Energy firm DCC has said it would be “minded” to back a £5.7 billion sweetened takeover approach from a consortium of investors in what would deal yet another blow to the London market.
London-listed DCC – headquartered in Dublin, Ireland – said it had recently received a higher proposal from private equity giant KKR and Energy Capital Partners worth £65.25 a share in cash, plus 147.22p in dividends.
The total of £66.72 is far higher than the £58 a share or £4.95 billion approach which DCC rejected in late April, helping shares in the FTSE 100 firm rise by another 3%.
The energy distributor has already seen its stock jump by around 12% since the April approach.
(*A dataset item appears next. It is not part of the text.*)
Computed values

C1 Mo1 N2 Nb3 (space group Imm2)
functional: r2SCAN+SOC
density of states within about 0.2 eV of the Fermi level: 0.362 states/eV per atom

DCC said: “Having carefully evaluated the revised proposal together with its advisers, the board of DCC considers that the financial terms of the revised proposal are at a level which the board of DCC would be minded to recommend to DCC shareholders.”
The bidders now have until 5pm on July 8 to announce a firm offer for DCC or walk away under takeover rules.
It could see DCC join an ever-growing list of FTSE companies to be bought and taken private in recent months.
On Monday, sweeteners and ingredients giant Tate & Lyle agreed a £2.7 billion takeover by US rival Ingredion, ending a history of more than 165 years as a British-owned company.
Last week, William Hill owner Evoke agreed a £243.1 million takeover by Greek gambling firm Bally’s Intralot, while laboratory testing company Intertek’s board also recently gave its initial backing to a £9.4 billion proposal from Swedish firm EQT.
FTSE 100 insurance firm Beazley agreed a deal in March to be bought by Swiss firm Zurich for £8.1 billion and asset manager Schroders is set to be taken private, with a £9.9 billion takeover by US investment company Nuveen.